Men4Respect - Young men's program
Men4Respect is R4Respect’s young men’s program. Young men are challenging their peers to think differently about gender roles and relationships to promote positive values and actions by men.
Young men's program
R4Respect’s young men’s mentoring and education program enables young men to challenge violence-supportive attitudes and actions with other young men and boys. The aim is to build understanding of more positive forms of masculinity – to overcome the culture of male dominance and instead build gender equality and a valuing of diversity.
We don’t believe that young men need to redefine masculinity. Rather, young men need to reclaim masculinity – the positive and respectful ideals of being a man.
Men4Respect supports young men and boys from diverse backgrounds to foster healthier relationships, develop a healthy sense of masculinity and to build quality relationships between the community and the Youth Workers. The program focusses on consent, empathy and being a positive bystander.
Youth Workers engage young men aged 14 to 21 years, helping them understand the line between what is healthy and what is harmful in relationships and redefining what it means to be a “man”.
We are empowering young men to have the skills to understand what consent and respectful relationships look like, to have empathy towards women and to be active bystanders whenever women talk about their experiences of sexual assault.
How did Men4Respect start?
The Men4Respect program is informed by evidence about peer education and violence prevention.
In 2019, the Australian National Research Organisation for Women’s Safety (ANROWS) commissioned an evaluation of Men4Respect’s companion program R4Respect’s peer-to-peer work.
ANROWS found that young leaders have significant power to change other young people’s negative attitudes about violence against women. Yet they also found that young men’s attitudes towards gender equality remained difficult to shift. In response, YFS initiated Men4Respect.
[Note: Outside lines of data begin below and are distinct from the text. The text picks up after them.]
DFT results

r2SCAN+rVV10 run on Nb₂WCo₉ (No. 160), neutral Nb vacancy (site 2 of 2), periodic cell with 36 atoms finished: DOS within ~0.4 eV of EF = 0.687 states/eV per atom, spin polarisation near the Fermi level = -52.53 %, net spin magnetic moment per cell = 21.43 μ_B, maximum spin magnetic moment on a single atom = 1.483 μ_B
r2SCAN meta-GGA run on TiGe (001) surface (No. 63), slab thickness = 5.5 Å finished: surface energy per unit area = 1.52 J/m^2
r2SCAN meta-GGA run on Zr₃Ta₅C₈ (No. 12), neutral Ta-on-Zr antisite defect (site 2 of 2), periodic cell with 48 atoms finished: mean radial displacement of the defect's first coordination shell (positive outward) = -0.055 angstrom, largest displacement of a host atom = 0.058 angstrom
HSE06 hybrid DFT run on lanthanum fluoride molybdate (No. 12) finished: computed largest eigenvalue gap in the neighborhood of the Fermi level = 5.258 eV, computed energy gap between occupied and unoccupied states = 5.258 eV
DFT (PBEsol) run on TaNi₆Cu₅ (No. 10), neutral Cu-on-Ni antisite defect (next to 7 Cu, 4 Ni and 1 Ta), periodic cell with 24 atoms finished: DOS within ~0.4 eV of EF = 0.584 states/eV per atom
SevenNet-0 (machine-learned potential) run on LiSr3Be3B3O9F4 (R3m), S substituting for F (3-fold site), 1 in 8 finished: substitution energy E_sub = 5.99 eV
DFT (PBEsol) run on SrBiBS4 (P-1), neutral Sr vacancy, 28-atom cell, from the pure elements finished: formation energy = 5.94 eV
HSE06 hybrid DFT run on InGa₃P₂Sb₂ (No. 5) (remark: doubtful: it includes the strain energy of another functional's geometry) finished: heat of formation = -0.31 eV/atom
DFT-LDA run on CaCu₄In₈ (No. 12), neutral Cu vacancy, periodic cell with 26 atoms finished: DOS within ~0.4 eV of EF = 0.353 states/eV per atom
AM05 run on CaSnO3 (R-3), Lu substituting for Ca, 12.5% Lu finished: computed largest eigenvalue gap in the neighborhood of the Fermi level = 2.942 eV, computed energy gap between occupied and unoccupied states = 0.000 eV [expt.: undoped CaSnO3 (R-3): band gap = 4.4 eV (powder, optical absorption)]
HSE06 hybrid DFT run on KAuTe₂ (100) surface (No. 127), slab thickness = 12.1 Å finished: surface energy per unit area = 0.12 J/m^2
r2SCAN meta-GGA run on BC8 silicon, Bi on a lattice site, dopant: Bi, 6.25% finished: lattice parameter along the a axis = 6.763 angstrom, mean distance between the dopant and its 4 nearest neighbours = 2.709 angstrom, relative variation of the volume per atom = 5.223 %
DFT (PBEsol) run on AgBC4N4 (P-43m), Te substituting for B, 1 in 4 finished: substitution energy E_sub = 5.90 eV
HSEsol run on Sb₂AsTeS (No. 12) finished: computed electronic band gap = 0.39 eV
DFT (PBEsol) run on Ag₂CuSnTe₄ (No. 121) finished: lattice parameter along the a axis = 6.103 angstrom, c-axis length = 12.84 angstrom, density = 6.307 g/cc, mean NN distance = 2.615 angstrom, shortest interatomic distance = 2.537 angstrom
PET-MAD-S 1.6 (machine-learned potential) run on Ag₃Br₂Cl₂ (No. 2), I incorporated on the Br sublattice, substituted fraction x = 1/10 finished: substitution energy E_sub = 0.20 eV
DFT (PBEsol) run on Hf₈C₃As₂N₃ (No. 164), O incorporated on the N sublattice (site 1 of 2), dopant: O, 11.1% finished: DOS within ~0.4 eV of EF = 0.242 states/eV per atom
r2SCAN meta-GGA run on AgAlTe2 (I-42d), Re substituting for Ag, 1 in 8 finished: substitution energy E_sub = 4.61 eV
r2SCAN meta-GGA run on lead(IV) oxide, thin film exposing the (110) face, approximately 9 Å thick finished: valence band maximum below the vacuum level = 7.08 eV
DFT-LDA run on Rh₂CuAl₈ (010) surface (No. 12), slab thickness = 13.6 Å (remark: doubtful: it includes the strain energy of another functional's geometry) finished: surface energy per unit area = 1.29 J/m^2
HISS+SOC run on Co₂NiTe₆ (No. 162) finished: computed electronic band gap = 0.00 eV
DFT (PBEsol) run on CdSnZn2Te4 (I-4), (100) surface, 16.3 Å film finished: valence band maximum below the vacuum level = 5.04 eV
optB88-vdW run on Mn₂Co₃Al (010) surface (No. 65), slab thickness = 11.9 Å finished: DOS within ~0.2 eV of EF = 0.766 states/eV per atom, spin polarisation near the Fermi level = 23.56 %, maximum spin magnetic moment on a single atom = 3.106 μ_B
SevenNet-0 (machine-learned potential) run on aluminium niobate (No. 109) finished: lowest optical phonon frequency at Γ (imaginary shown as negative) = 125.8 1/cm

The team has identified that a lot of young men already know what a respectful young man looks like. They are now addressing why it isn’t appealing for many young men to be respectful.
Does Men4Respect work?
Yes. An evaluation of the Men4Respect pilot showed the program successfully:
- challenged young men’s and boys’ myths about gender-based violence
- promoted positive attitudinal change among young men and boys
- built young men’s and boys’ skills and confidence to challenge disrespectful behaviours
Participants expressed positive change in relation to attitudes towards control and consent within interpersonal relationships.
16% initially agreed that “men should take control in relationships.” This dropped to 0% after participating.
35% initially agreed that “if a woman sends a nude image to her partner, she is partly responsible if he shares it without her permission”. This dropped to 10% after participating.
After participation, most young men and boys reported they were willing and able to challenge disrespectful behaviours.
70% felt they knew how to challenge disrespectful behaviours.
50% said they would challenge disrespectful behaviours.
The program is delivered through educational sessions and group activities.